Archaic Period (750-480BC)
The Archaic Period in Greece refers to the years between 750 and 480 B.C., more particularly from 620 to 480 B.C. The age is defined through the development of art at this time, specifically through the style of pottery and sculpture, showing the specific characteristics that would later be developed into the more naturalistic style of the Classical period. The Archaic is one of five periods that Ancient Greek history can be divided into; it was preceded by the Dark Ages and followed by the Classical period. The Archaic period saw advancements in political theory, especially the beginnings of democracy, as well as in culture and art. The knowledge and use of written language which was lost in the Dark Ages was re-established.
Classical Period (500-336 BC)
The Classical Age of Greece begins with the Persian War (490-479 B.C.) and ends with the death of Alexander the Great (323 B.C.). Besides war and conquest, in this period of Ancient Greece, the Greeks produced great literature, poetry, philosophy, drama, and art. Classical Greece includes the period known as the Age of Pericles .

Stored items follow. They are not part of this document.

Simulation summary

Formula & Symmetry & System & Theory & Remark & Calculated E$_{g}$ [eV] \\
\hline
Zn(Al$_{x}$Ga$_{1-x}$)$_{2}$O$_{4}$ (x = 0.125) & Fd-3m & random solid solution & HSE06 & - & 4.55 \\
AgGa$_{x}$In$_{1-x}$O$_{2}$ (x = 0.9) & R-3m & random solid solution & HSE06 & - & 1.96 \\
MnGe$_{3}$Br$_{8}$ & R-3m & - & r2SCAN+U+rVV10 & - & 2.70 \\
AgAl(Te$_{1-x}$S$_{x}$)$_{2}$ (x = 0.25) & I-42d & random solid solution & HSE06 & - & 2.09 \\
CrP (chromium phosphide) & Pnma & - & r2SCAN & - & 0.00 \\
orthorhombic perovskite NbEuO$_{3}$ & - & - & r2SCAN & - & 0.00 \\
V$_{3}$Mn$_{3}$Ag$_{2}$O$_{12}$ & C2/c & - & r2SCAN & - & 0.05 \\
Cd0.25Zn0.75GeP2 & I-42d & random alloy & HSE06 & - & 1.91 \\
Sn(SeO$_{3}$)$_{2}$ (tin(IV) selenite) & P2$_{1}$/c & - & r2SCAN & - & 4.00 \\
Sc$_{x}$In$_{1-x}$NbO$_{4}$ (x = 0.35) & P2/c & random solid solution & HSE06 & - & 4.90 \\
Al$_{2.533}$Y$_{1.467}$C$_{3}$ & R-3m & random solid solution & HSE06 & The cell didn't keep the structure that is given, since its atoms moved up to 1.5 Å from their sites, so its values are those of a distorted form & 1.26 \\
Y0.5Lu1.5O3 & Ia-3 & random alloy & HSE06 & - & 5.41 \\
Ga$_{x}$Fe$_{1-x}$P (x = 0.75) & F-43m & random solid solution & HSE06 & - & 1.06 \\
Ni$_{x}$Mg$_{1-x}$TiO$_{3}$ (x = 0.125) & R-3 & random solid solution & HSE06 & - & 4.65 \\
Mg0.5Zn0.5WO4 & P2/c & random alloy & HSE06 & - & 4.62 \\
ZrTaS4 & C2/m & - & r2SCAN+rVV10 & - & 0.00 \\
Y$_{2}$Mo$_{0.75}$Ti$_{1.25}$O$_{7}$ & I4$_{1}$/a & random solid solution & HSE06 & - & 1.62 \\
Y$_{13}$Gd$_{3}$O$_{24}$ & C2 & - & r2SCAN & - & 4.40 \\
Pb$_{x}$Ge$_{1-x}$Te (x = 0.886) & Fm-3m & random solid solution & HSE06 & - & 1.21 \\
Y4.5In1.5WO12 & R-3 & random alloy & HSE06 & - & 4.54 \\
Ni$_{x}$Cu$_{1-x}$WO$_{4}$ (x = 0.875) & P2/c & random solid solution & HSE06 & - & 3.23 \\
Tl2HfBr6 & R-3 & - & r2SCAN+rVV10 & - & 3.36 \\
C$_{16}$H$_{12}$MnN$_{2}$O$_{4}$ & P-1 & - & r2SCAN+rVV10 & - & 1.16 \\
IrLu$_{6}$O$_{12}$ & R-3 & - & r2SCAN & - & 0.87 \\
Sn$_{x}$Pt$_{1-x}$O$_{2}$ (x = 0.25) & P4$_{2}$/mnm & random solid solution & HSE06 & The cell didn't keep the structure that is given, since the atoms of one kind of site moved 0.23 Å together, so its values are those of a distorted form & 2.03 \\
Hf$_{6}$C$_{5}$O & C2/m & - & r2SCAN & - & 0.00 \\
Fe$_{2}$MoP$_{12}$ & Pbcn & - & r2SCAN & - & 0.11 \\
ZnO$_{1-x}$Te$_{x}$ (x = 0.022) & F-43m & random solid solution & HSE06 & - & 1.76 \\
Ni$_{x}$Mg$_{1-x}$WO$_{4}$ (x = 0.875) & P2/c & random solid solution & HSE06 & - & 4.06 \\
Hg$_{x}$Zn$_{1-x}$Te (x = 0.486) & F-43m & random solid solution & HSE06 & - & 1.04 \\
Gd$_{2.167}$Y$_{0.833}$GaO$_{6}$ & Cmc2$_{1}$ & random solid solution & HSE06 & - & 5.28 \\
Pt$_{5}$Ni & Cmmm & - & r2SCAN & - & 0.00 \\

Hellenistic Period (336-146 BC)
The death of Alexander the Great in 323 B.C.. marked the beginning of a new stage in world history. Hellenic civilization, properly defined, was now at an end. The fusion of cultures and intermingling of peoples resulting from Alexander's conquests had accomplished the overthrow of most of the ideals represented by the Greeks in their prime. Gradually a new pattern of civilization emerged based upon a mixture of Greek and Oriental elements. To this new civilization, which lasted until about the beginning of the Christian era, the name Hellenistic is the one most commonly applied. While the Hellenistic Age is sometimes regarded as simply a final chapter in the history of Ancient Greece, this is by no means correct. The centuries which followed the death of Alexander were so markedly different from the Golden Age of Greece that they cannot be accurately regarded as a continuation of it.